Which denominations does the article below on the Vancouver Olympics and denominations mention by name? List every one, each only once.

#### Passage to read
_ _ _ _

Vancouver Olympics and (can it be?) Denominations

I am writing this edition en route to Toronto the second day after the closing of the Vancouver, 2010 Olympics. The plane is full. People from all over Europe along with a collection of media, TV and sports groups are heading home. Many still wear the uniforms of their countries; others have the big, brown Moose horns given out at the closing ceremonies firmly set on their heads. It’s as if no one wants the Games to be over.

Something happened in Vancouver over the past seventeen days that’s hard to describe. The city came alive in celebration. Huge crowds filled the downtown all through the day and long into the evening. Hundreds of thousands of people lined up for hours at venues in a spirit of celebration. Police came in from across the country and spent most of the time in conversations together, sharing stories about recollections of being in their home towns. At one point a team of police officers started to play road hockey with a group of people. So much of it was spontaneous as people connected, talked, and joined one another in celebration.

This was not the Vancouver I knew in the months leading up to the Olympics. We were a grumpy city. Resistance to the games had grown. We didn’t like being told what we had to do and what we couldn’t do because this intrusive event was coming. The message that it would be best for residents to leave during the Olympics didn’t sit well with many of us. We were less than thrilled by all the announcements of road closures and needing permits to travel on our roads. It’s estimated that just prior to the event a majority of Vancouverites would have been glad to reconsider the whole thing.

Then the games began. I’m not sure what happened. It was as if we’d been waiting for a long time for someone or something to call back to life an identity we’d almost forgotten. What emerged was more than just a big, seventeen-day party with people from all over the world. What took place was the release of a joy over being Canadian that seemed to have been suppressed for a long, long time. Among all kinds of ordinary people something submerged, but waiting for its opportunity, broke out across the city and throughout the nation. People are now flying home to other parts of Canada; others are heading for connections to Europe, Russia, Georgia and so forth. The upsurge of life, joy and celebration among all these ordinary, everyday men and women is a moment I will never forget because I shared in the grumpiness and experienced the unexpected, unplanned transformation.

Over the past several weeks I’ve travelled back and forth across this amazing continent three of four times. I have met with leaders from a variety of church worlds. On the east coast I’ve been with Presbyterians, mid-continent I’ve been with Disciples and Methodists, in the West with Anglicans. Along the way I’ve had phone and Skype conversations with church leaders in New Zealand, the UK and Australia as well as Baptist, Nazarene, Methodists and Brethren leaders here in North America. That’s a lot of conversation across the breadth of the church in a single month. What I sense among them connects me with this moment, on this aircraft, heading for Toronto filled with a variety of people and nationalities heading home. A common thread runs through the conversations I’ve had with leaders. They all share an underlying concern for their churches.

These are denominational leaders. They are concerned for their denominations. On their watch they have experienced decline and have had to face both bad news and criticism about the future of denominations. I don’t need to repeat all the bad news - there are already too many grumpy people out there who relish that exercise. Another thread that connects them is their unapologetic love for God and the ways their traditions have been formed from the Gospel. Like the rest of us they’ve tried one model and program after another only to recognize that something much deeper than these technical fixes is happening. Something has happened at a subterranean level to the forms of church life that were so effective in the 20th century. These leaders know we are in a time when multiple narratives clash and compete to be heard in this strange new place where we find ourselves.

_ _ _ _

#### Data listing

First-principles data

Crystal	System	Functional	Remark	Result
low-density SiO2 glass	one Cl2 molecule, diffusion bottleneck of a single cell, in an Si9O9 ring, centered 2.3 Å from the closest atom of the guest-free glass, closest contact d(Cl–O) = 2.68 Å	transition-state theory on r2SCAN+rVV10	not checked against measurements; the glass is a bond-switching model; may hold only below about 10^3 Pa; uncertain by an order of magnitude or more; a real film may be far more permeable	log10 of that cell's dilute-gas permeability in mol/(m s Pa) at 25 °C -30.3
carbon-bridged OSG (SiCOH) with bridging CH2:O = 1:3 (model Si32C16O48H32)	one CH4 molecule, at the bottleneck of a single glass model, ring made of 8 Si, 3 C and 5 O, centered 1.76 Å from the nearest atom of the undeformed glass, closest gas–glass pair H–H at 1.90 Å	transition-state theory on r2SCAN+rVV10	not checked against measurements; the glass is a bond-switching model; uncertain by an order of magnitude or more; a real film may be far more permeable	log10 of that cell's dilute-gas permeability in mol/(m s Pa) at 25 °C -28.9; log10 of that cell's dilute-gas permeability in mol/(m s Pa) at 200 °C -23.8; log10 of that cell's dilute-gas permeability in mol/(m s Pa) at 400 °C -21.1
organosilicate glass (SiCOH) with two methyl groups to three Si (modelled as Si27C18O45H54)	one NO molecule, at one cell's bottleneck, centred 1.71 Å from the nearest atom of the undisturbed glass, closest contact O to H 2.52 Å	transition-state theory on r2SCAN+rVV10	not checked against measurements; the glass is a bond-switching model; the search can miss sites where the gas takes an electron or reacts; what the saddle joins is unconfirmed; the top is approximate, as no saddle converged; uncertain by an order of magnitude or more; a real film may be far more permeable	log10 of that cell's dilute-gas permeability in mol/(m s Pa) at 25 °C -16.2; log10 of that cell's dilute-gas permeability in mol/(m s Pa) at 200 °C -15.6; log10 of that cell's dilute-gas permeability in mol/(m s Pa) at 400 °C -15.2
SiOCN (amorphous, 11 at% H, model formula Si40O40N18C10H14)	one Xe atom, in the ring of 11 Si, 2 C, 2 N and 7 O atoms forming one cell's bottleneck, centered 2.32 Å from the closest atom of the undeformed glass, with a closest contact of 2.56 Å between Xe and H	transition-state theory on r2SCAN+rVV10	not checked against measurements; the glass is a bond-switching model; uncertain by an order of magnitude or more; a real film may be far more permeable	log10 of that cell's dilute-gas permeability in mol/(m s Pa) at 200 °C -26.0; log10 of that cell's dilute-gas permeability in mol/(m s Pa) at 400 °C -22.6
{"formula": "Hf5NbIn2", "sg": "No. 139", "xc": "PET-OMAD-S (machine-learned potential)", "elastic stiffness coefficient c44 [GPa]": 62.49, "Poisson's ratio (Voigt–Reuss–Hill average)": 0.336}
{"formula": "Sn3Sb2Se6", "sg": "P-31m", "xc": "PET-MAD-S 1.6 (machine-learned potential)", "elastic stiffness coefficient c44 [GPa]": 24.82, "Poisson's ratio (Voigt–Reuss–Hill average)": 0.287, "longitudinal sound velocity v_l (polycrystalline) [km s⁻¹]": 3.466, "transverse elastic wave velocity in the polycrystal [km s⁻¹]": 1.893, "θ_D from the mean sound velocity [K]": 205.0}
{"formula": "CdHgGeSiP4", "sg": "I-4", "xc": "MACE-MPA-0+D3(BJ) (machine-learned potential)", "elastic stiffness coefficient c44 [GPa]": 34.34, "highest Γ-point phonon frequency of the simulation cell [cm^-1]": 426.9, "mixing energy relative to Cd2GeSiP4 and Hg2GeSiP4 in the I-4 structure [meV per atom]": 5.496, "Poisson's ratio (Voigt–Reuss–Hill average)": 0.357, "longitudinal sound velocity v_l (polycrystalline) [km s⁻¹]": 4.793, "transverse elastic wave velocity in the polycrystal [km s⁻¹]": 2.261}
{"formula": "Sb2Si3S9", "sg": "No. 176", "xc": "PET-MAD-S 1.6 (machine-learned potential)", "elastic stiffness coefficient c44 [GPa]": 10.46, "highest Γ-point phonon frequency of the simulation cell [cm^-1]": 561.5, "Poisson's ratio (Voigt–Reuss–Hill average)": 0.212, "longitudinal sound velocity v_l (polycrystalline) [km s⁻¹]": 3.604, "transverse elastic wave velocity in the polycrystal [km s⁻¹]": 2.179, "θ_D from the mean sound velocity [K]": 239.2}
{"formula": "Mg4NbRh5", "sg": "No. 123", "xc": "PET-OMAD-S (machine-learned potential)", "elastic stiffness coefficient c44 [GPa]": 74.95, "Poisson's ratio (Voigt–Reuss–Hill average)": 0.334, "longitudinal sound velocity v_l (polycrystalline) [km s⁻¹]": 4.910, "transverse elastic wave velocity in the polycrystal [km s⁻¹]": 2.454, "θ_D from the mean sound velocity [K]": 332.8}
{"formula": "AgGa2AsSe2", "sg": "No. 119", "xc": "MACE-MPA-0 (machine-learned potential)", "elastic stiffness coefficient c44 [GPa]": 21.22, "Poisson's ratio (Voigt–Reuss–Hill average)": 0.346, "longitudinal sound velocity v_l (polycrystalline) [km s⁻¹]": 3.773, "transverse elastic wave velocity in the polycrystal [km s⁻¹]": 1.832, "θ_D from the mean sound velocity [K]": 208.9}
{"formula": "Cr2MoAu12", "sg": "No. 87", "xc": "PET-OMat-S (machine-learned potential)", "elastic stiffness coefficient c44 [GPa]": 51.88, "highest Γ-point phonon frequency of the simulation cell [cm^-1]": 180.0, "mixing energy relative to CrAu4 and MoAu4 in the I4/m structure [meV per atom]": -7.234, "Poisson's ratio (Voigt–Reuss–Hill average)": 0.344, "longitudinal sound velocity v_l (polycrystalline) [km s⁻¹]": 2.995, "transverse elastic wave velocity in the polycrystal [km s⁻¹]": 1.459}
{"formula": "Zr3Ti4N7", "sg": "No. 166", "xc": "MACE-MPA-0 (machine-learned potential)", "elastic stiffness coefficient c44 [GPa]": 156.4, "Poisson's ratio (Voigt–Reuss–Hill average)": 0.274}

_ _ _ _

#### Answer for the task
Presbyterians, Disciples, Methodists, Anglicans, Baptist, Nazarene, Brethren